§ Text block:
-- Opening Marker --

Welcome to Mere Rhetoric, the podcast for beginners and insiders about the ideas, people and movements who have shaped rhetorical history.

Feb 23, 2016

Welcome to MR, the podcast for beginners and insiders about the ideas, people and movements that have shaped rhetorical history. It’s a new year and a new semester here at the University of Texas, and it’s time for some new years resolutions. We got a lot of old episodes re-recorded last semester, and by golly I’m glad we did, but it’s time to get some fresh episodes out. So, thanks to the Humanities Media Project here at the University of Texas at Austin, we’re going to have some brand new episodes. Okay, we had like six new ones last semester, but this time I’m keeping a promise I made to a Belgian. Victor Ferry wrote in last august or something and when we talked about episodes, he said that he’d love to hear about the great Belgian rhetorician--Chiam Perleman. “Sure, Victor,” I said. “We’re doing some old episodes, but I promise, we’ll do Perleman this year.” So, in the name of keeping promises, we’re not only doing one episode on Chiam Perleman, but we’re doing two. That’s right, a Perelman two-parter. Today we’ll talk a little about Perleman’s life and his collaboration with Lucie Olbrechts-Tyteca and their master work, The New Rhetoric,. Next week we’ll talk about Perleman’s solo career and the Rhelm of Rhetoric and some of the responses to the Perelman’s work.

-- Closing Marker --

§ Task 1:
Check each statement against the podcast text and answer yes or no, quoting the exact words that decide it.
(a) The podcast is meant only for insiders.
(b) Two episodes on Chiam Perleman are planned.
(c) The Rhelm of Rhetoric is to be discussed next week.
§ Task 2:
Using the podcast text, give short answers to the following, marked with the same letters.
(a) What date appears under the opening welcome sentence?
(b) Which project is thanked in connection with the brand new episodes?
(c) With whom did Perleman collaborate on The New Rhetoric?

§ Dataset records:
-- Opening Marker --

{"formula": "cubic ordered Al0.25In0.75Sb", "sg": "No. 215", "xc": "DFT-PBE", "remark": "doubtful", "highest Γ-point phonon frequency of the simulation cell [cm⁻¹]": 268.9}
{"formula": "Al4Se3S", "sg": "P3m1", "case": "Zn substituting for Al (site 2 of 4), 1 in 16", "xc": "r2SCAN+D3(BJ)-ATM", "cell spin magnetic moment [μB]": 1, "highest spin magnetic moment among all atomic sites [μB]": 0.077}
{"formula": "Ti2CN", "sg": "R-3m", "case": "V substituting for Ti, 1 in 14", "xc": "DFT-PBE", "average DOS within approximately ±0.4 eV of the Fermi level [states/eV per atom]": 0.345}
{"formula": "cubic yttrium indium nitride YIn3N4", "sg": "No. 221", "xc": "r2SCAN+rVV10", "enthalpy of mixing ΔH_mix from the Fm-3m end members YN and InN [meV atom⁻¹]": 33.17}
{"formula": "rhombohedral TiTaCN", "sg": "No. 160", "xc": "DFT-PBEsol", "V/N [A^3/atom]": 10.2}
{"formula": "rhombohedral lithium niobium sulfide LiNbS3(11-20)", "sg": "No. 161", "case": "6.3 Å thin film", "xc": "DFT-PBE", "nearest-neighbor distance averaged over all atoms [Å]": 2.328, "vertical distance between the film's topmost and bottommost nuclei [Å]": 5.471, "minimum interatomic distance [Å]": 2.204}
{"formula": "tetragonal ordered ZnTe0.25Se0.5S0.25", "sg": "No. 111", "case": "neutral S-on-Se antisite defect, 32 atoms per supercell, pure elements as reference", "xc": "DFT-PBEsol", "formation energy [eV]": -0.20}
{"formula": "Sn2SSe2Te", "sg": "Pm", "case": "sheet, 2 layers", "xc": "DFT-PBEsol", "remark": "doubtful", "WF [eV]": 5.50}
{"formula": "SiGe5", "sg": "I-4m2", "case": "(100) surface, 4.0 Å film, hydrogen-capped", "xc": "DFT-PBEsol", "surface formation energy with respect to the bulk and H2 molecules [J m-2]": 0.317}
{"formula": "VTaAs2Br2", "case": "sheet", "xc": "DFT-PBEsol", "total magnetic moment per atom [μB per atom]": 0.18}
{"formula": "monoclinic GeCSi6", "sg": "No. 8", "xc": "DFT (r2SCAN)", "mean Ge–neighbor distance (4 nearest neighbors) [Å]": 2.321, "mean C–neighbor distance (4 nearest neighbors) [Å]": 2.034}
{"formula": "monoclinic ordered SnS0.5Se0.5", "sg": "No. 11", "xc": "rev-vdW-DF2", "V/N [A^3/atom]": 26.1}
{"formula": "tetragonal ZrCuSiAs(100)", "sg": "No. 129", "case": "7.3 Å thin film", "xc": "PET-OMat-S (machine-learned potential)", "surface energy γ [J m-2]": 1.54}
{"formula": "orthorhombic MgGa2GeN4", "sg": "No. 25", "case": "In-for-Ge substitution, biaxially strained by +2% in the ordered crystal's own (001) plane, 1 out of 4", "xc": "DFT-PBE", "calculated largest gap near E_F [eV]": 1.328, "calculated ε(lowest unoccupied) − ε(highest occupied) [eV]": 0.000}
{"formula": "rhombohedral ordered AlAs0.75Sb0.25(11-20)", "sg": "No. 160", "case": "4.1 Å thin film", "xc": "DFT-PBE", "nearest-neighbor distance averaged over all atoms [Å]": 2.449, "vertical distance between the film's topmost and bottommost nuclei [Å]": 3.032, "minimum interatomic distance [Å]": 2.414}
{"formula": "tetragonal tungsten digermanide", "sg": "No. 139", "xc": "DFT (r2SCAN)", "ΔH_f [eV atom⁻¹]": 0.12}
{"formula": "orthorhombic Ru11Rh intermetallic", "sg": "No. 38", "case": "neutral H interstitial, 36-atom supercell, Ru-rich conditions", "xc": "DFT (r2SCAN)", "formation energy [eV]": 0.31}
{"formula": "alpha-titanium", "sg": "No. 194", "xc": "DFT-PBEsol", "average DOS within approximately ±0.2 eV of the Fermi level [states/eV per atom]": 1.102, "Fermi velocity averaged over the Fermi surface [10⁵ m/s]": 2.692}
{"formula": "tetragonal WGeSi", "sg": "No. 107", "xc": "DFT-PBE", "remark": "doubtful: it includes the strain energy of another functional's geometry", "ΔH_f [eV atom⁻¹]": -0.09}
{"formula": "tetragonal BFN", "sg": "No. 123", "case": "neutral O vacancy defect (next to 2 Nb), 30 atoms per supercell, pure elements as reference", "xc": "DFT-PBEsol", "remark": "not the ground state", "formation energy [eV]": 5.29}
{"formula": "tetragonal Cd2ZnS2Se(100)", "sg": "No. 119", "case": "4.1 Å thin film", "xc": "vdW-DF-cx", "ionization potential [eV]": 5.76}
{"formula": "CdHg2S3", "sg": "P3m1", "case": "Ag substituting for Hg (site 1 of 2), 1 in 8", "xc": "DFT-PBEsol", "lattice parameter a [Å]": 4.130, "cell length c [Å]": 10.12, "doped-site bond distance d_avg, averaged over the 4 nearest neighbours [Å]": 2.465, "change in cell volume per atom [%]": -1.483}
{"formula": "trigonal SnGeSi(11-20)", "sg": "No. 156", "case": "8.3 Å film with H-terminated surfaces", "xc": "optB86b-vdW", "conduction band minimum below the vacuum level [eV]": 3.62}
{"formula": "orthorhombic barium metatantalate", "sg": "No. 55", "xc": "HSE06@PBE", "calculated E_g [eV]": 4.72, "lab value": "BaTa2O6 (orthorhombic): band gap 4.1 eV"}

-- Closing Marker --

§ Written answer 1:
(a) No: "the podcast for beginners and insiders"
(b) Yes: "we’re not only doing one episode on Chiam Perleman, but we’re doing two"
(c) Yes: "Next week we’ll talk about Perleman’s solo career and the Rhelm of Rhetoric"

§ Written answer 2:
(a) Feb 23, 2016
(b) The Humanities Media Project at the University of Texas at Austin
(c) Lucie Olbrechts-Tyteca